Complexity in Software

When it comes to complexity, somewhere between Hello World and Google exists every other piece of software ever written. What makes one piece of software more complex than another? Lines of code might be an obvious answer especially considering the link above but I believe that complexity causes an increase in the number of lines of code not the other way around.

The number of components that need to play well together is directly proportional to complexity. Web applications need a database, a back end, and a front end. The front end is rendered, it asks the back end for data, the back end retrieves the data from the database, formats it, and sends it to the front end. Let’s think of software in terms of MVC. Even though the front end and the back end both seem to utilize a variation of MVC, for our purposes, we’ll consider the database to be the model, the front end to be the view, and the back end to be the controller. Most features involve changing all 3 components and they all need to work well, and work well together, for the feature to work. This adds complexity. Not only because there’s code whose sole purpose is to communicate with the other layers, but also because you need to test all three components together.

This applies to all software of the same category though but some pieces of software are inherently more complex than others. Let’s take the current side project I’m working on. It is, in its core, a very CRUDy application. Users are presented with things, they can save said things, and the things they saved are presented back to them. Simple, right? Well, sure, but that’s just the techy elevator pitch. The things need to be presented nicely, they need to be laid out in a meaningful way, the pages need to make sense, the things need to have other meta data associated with them, the things need to be imported from 3rd parties, and there needs to be a way to keep the things up to date. The list goes on, and on, and on.

The number of features in a piece of software is an indicator of complexity but it’s not enough on its own since features have different complexities. A list of featured items is not as complex as a recommendation engine.
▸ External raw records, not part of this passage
When the gas-phase dissociative electron attachment e⁻ + ZnCl2(NHMe2) → ZnCl(NHMe2) + Cl⁻ is calculated with PBE0-D3(BJ)//ωB97X-D3(BJ) (remark: not checked against measurements), the 0 K thermochemical threshold energy is 1.10 eV.
We ran B2GP-PLYP-D3(BJ)//ωB97X-D3(BJ) on the gas-phase ion-pair formation e⁻ + ZnEt2(OMe2) → ZnEt(OMe2)⁺ + C2H5⁻ + e⁻ (remark: not checked against measurements) and found that its 0 K thermochemical threshold energy is 8.24 eV.
We ran CCSD(T)//ωB97X-D3(BJ) on the reaction TaI3(g) + e⁻ → TaI2(g) + I⁻(g) (remark: not checked against measurements; a ground state's spin is unsure) and found that its 0 K thermochemical threshold energy is 0.34 eV.
We ran ωB97M-V//ωB97X-D3(BJ) on dissociative ionization of gaseous SbOCl2 into SbOCl + Cl⁺ + 2 e⁻ by electron impact (remark: not checked against measurements; unsure, as CCSD(T) disagrees) and found that its 0 K thermochemical threshold energy is 14.81 eV.
When the gas-phase dissociative ionization e⁻ + Si2H5 → SiH2⁺ + SiH3 + 2 e⁻ is calculated with CCSD(T)//ωB97X-D3(BJ) (remark: not checked against measurements), the 0 K thermochemical threshold energy is 11.49 eV.
We ran CCSD(T)//ωB97X-D3(BJ) on IrF2⁻ formation by electron attachment to gas-phase IrF2Cl with loss of a neutral chlorine atom (remark: not checked against measurements) and found that its 0 K thermochemical threshold energy is -0.29 eV.
When the gas-phase dissociative ionization e⁻ + tBuI → CH3CICH3 + CH3⁺ + 2 e⁻ (parent molecule: tert-butyl iodide) is calculated with CCSD(T)//ωB97X-D3(BJ), the 0 K thermochemical threshold energy is 13.52 eV.
When the gas-phase electron-impact dissociative ionization TiCl(OH)3 + e⁻ → OH⁺ + TiCl(OH)2 + 2e⁻ is calculated with CCSD(T)//ωB97X-D3(BJ) (remark: not checked against measurements; some of this molecule's thresholds have a large triples correction), the 0 K thermochemical threshold energy is 17.46 eV.
We ran PBE0-D3(BJ)//ωB97X-D3(BJ) on the gas-phase ion-pair formation e⁻ + MoSF4 → MoSF3⁺ + F⁻ + e⁻ (remark: not checked against measurements) and found that its 0 K thermochemical threshold energy is 9.67 eV.
When the gas-phase electron-impact dissociative ionization Ir(CO)(NO) + e⁻ → NO⁺ + Ir(CO) + 2e⁻ is calculated with B2GP-PLYP-D3(BJ)//ωB97X-D3(BJ) (remark: not checked against measurements), the 0 K thermochemical threshold energy is 12.35 eV.
We ran CCSD(T)//ωB97X-D3(BJ) on dissociative electron capture by Zn(NH2) to form Zn + NH2⁻ in the gas phase (remark: not checked against measurements) and found that its 0 K thermochemical threshold energy is 0.33 eV.
We ran PBE0-D3(BJ)//ωB97X-D3(BJ) on SnF2Br⁻ formation by electron attachment to gas-phase SnF2Br2 with loss of a neutral bromine atom (remark: not checked against measurements) and found that its 0 K thermochemical threshold energy is -1.00 eV.
We ran r2SCAN-D4//ωB97X-D3(BJ) on the gas-phase dissociative ionization e⁻ + C5Me5H → C9H13⁺ (SMILES CC1=C(C)C(C)=C(C)[CH]1) + CH3 + 2 e⁻ (parent molecule: pentamethylcyclopentadiene) (remark: a ground state's spin is unsure) and found that its 0 K thermochemical threshold energy is 9.41 eV.
We ran PBE0-D3(BJ)//ωB97X-D3(BJ) on the gas-phase dissociative ionization e⁻ + GeMe3(StBu) → GeMe2(StBu) + CH3⁺ + 2 e⁻ (remark: not checked against measurements) and found that its 0 K thermochemical threshold energy is 13.18 eV.
When the fragmentation of gaseous Te(SiH3) into Te⁻ and SiH3 upon electron attachment is calculated with PBE0-D3(BJ)//ωB97X-D3(BJ) (remark: not checked against measurements), the 0 K thermochemical threshold energy is 0.77 eV.
When the gas-phase ion-pair formation e⁻ + SnCl3(NMe2) → SnCl2(NMe2)⁺ + Cl⁻ + e⁻ is calculated with B2GP-PLYP-D3(BJ)//ωB97X-D3(BJ) (remark: not checked against measurements), the 0 K thermochemical threshold energy is 7.65 eV.
When the gas-phase dissociative electron attachment e⁻ + TiCpBr3 → TiCpBr2⁻ + Br is calculated with B2GP-PLYP-D3(BJ)//ωB97X-D3(BJ) (remark: not checked against measurements), the 0 K thermochemical threshold energy is 1.81 eV.
We ran ωB97M-V//ωB97X-D3(BJ) on SiFClBr⁻ formation by electron attachment to gas-phase SiFClBrI with loss of a neutral iodine atom (remark: not checked against measurements) and found that its 0 K thermochemical threshold energy is 0.13 eV.
When the gas-phase dissociative ionization e⁻ + GaH(OEt) → GaH + OEt⁺ (rearranged) + 2 e⁻ is calculated with r2SCAN-D4//ωB97X-D3(BJ) (remark: not checked against measurements), the 0 K thermochemical threshold energy is 8.83 eV.
We ran B2GP-PLYP-D3(BJ)//ωB97X-D3(BJ) on the reaction IrOF2(g) + e⁻ → IrF2⁺(g) + O⁻(g) + e⁻ (remark: not checked against measurements) and found that its 0 K thermochemical threshold energy is 13.61 eV.
We ran PBE0-D3(BJ)//ωB97X-D3(BJ) on the gas-phase dissociative electron attachment e⁻ + Zr(SiMe3)Cl3 → Zr(SiMe3)Cl2 + Cl⁻ (remark: not checked against measurements) and found that its 0 K thermochemical threshold energy is 1.72 eV.
When the gas-phase dissociative ionization e⁻ + Pd(acac)2 → Pd(acac)⁺ + acac + 2 e⁻ (acac: acetylacetonato) is calculated with B2GP-PLYP-D3(BJ)//ωB97X-D3(BJ) (remark: not checked against measurements), the 0 K thermochemical threshold energy is 11.12 eV.
We ran ωB97M-V//ωB97X-D3(BJ) on SH⁻ formation from As(SH)3 by gas-phase DEA with loss of neutral As(SH)2 (remark: not checked against measurements) and found that its 0 K thermochemical threshold energy is 0.17 eV.
We ran r2SCAN-D4//ωB97X-D3(BJ) on the gas-phase dissociative electron attachment e⁻ + Co(CO)2(NO)(CNMe) → Co(CO)2(CNMe)⁻ + NO (CNMe: methyl isocyanide) (remark: not checked against measurements; the double hybrid and the other functionals disagree) and found that its 0 K thermochemical threshold energy is 0.95 eV.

In the former, data needs to be retrieved from the database, aggregated, and displayed. A recommendation engine, assuming one is written from scratch, requires certain usage metrics to be saved and an algorithm to be written that determines what people are interested in with a lot of planning involved.

If lines of code are caused by complexity, and features don’t correlate 1:1 with complexity, then what determines complexity in a piece of software? Requirements do. Features have multiple requirements. Generally speaking, the more complex a feature is, the more requirements it has and/or the more complex each requirement is.

Let’s take the two example features above as an example. Both features display a set of things to the user. The first, a list of featured things, might have the following requirements:

  • Featured things must refresh every 10 minutes.
  • Featured things are things that are saved most recently by users.

Now let’s look at the recommendation engine’s requirements:

  • Each user sees a recommendation based on their own activity.
  • Similar things are determined based on what users save together.

They both have two requirements, how can we say that one is more complex than the other? That’s because requirements don’t map directly to code. The second requirement here involves creating new tables, code to save user activity, and a relatively-complex query to determine which items are saved together. More granular requirements and subtasks of a feature provide these details.

Once we get to very granular details like “create users table”, “create API endpoint to sign in”, “create signin page”, we have a pretty good idea of what the complexity will be but almost no one bothers to create such granular subtasks beforehand and that’s why when a developer sets out to build a “simple” application, they underestimate the complexity involved. This is also what makes estimating so hard but that’s another topic for another day.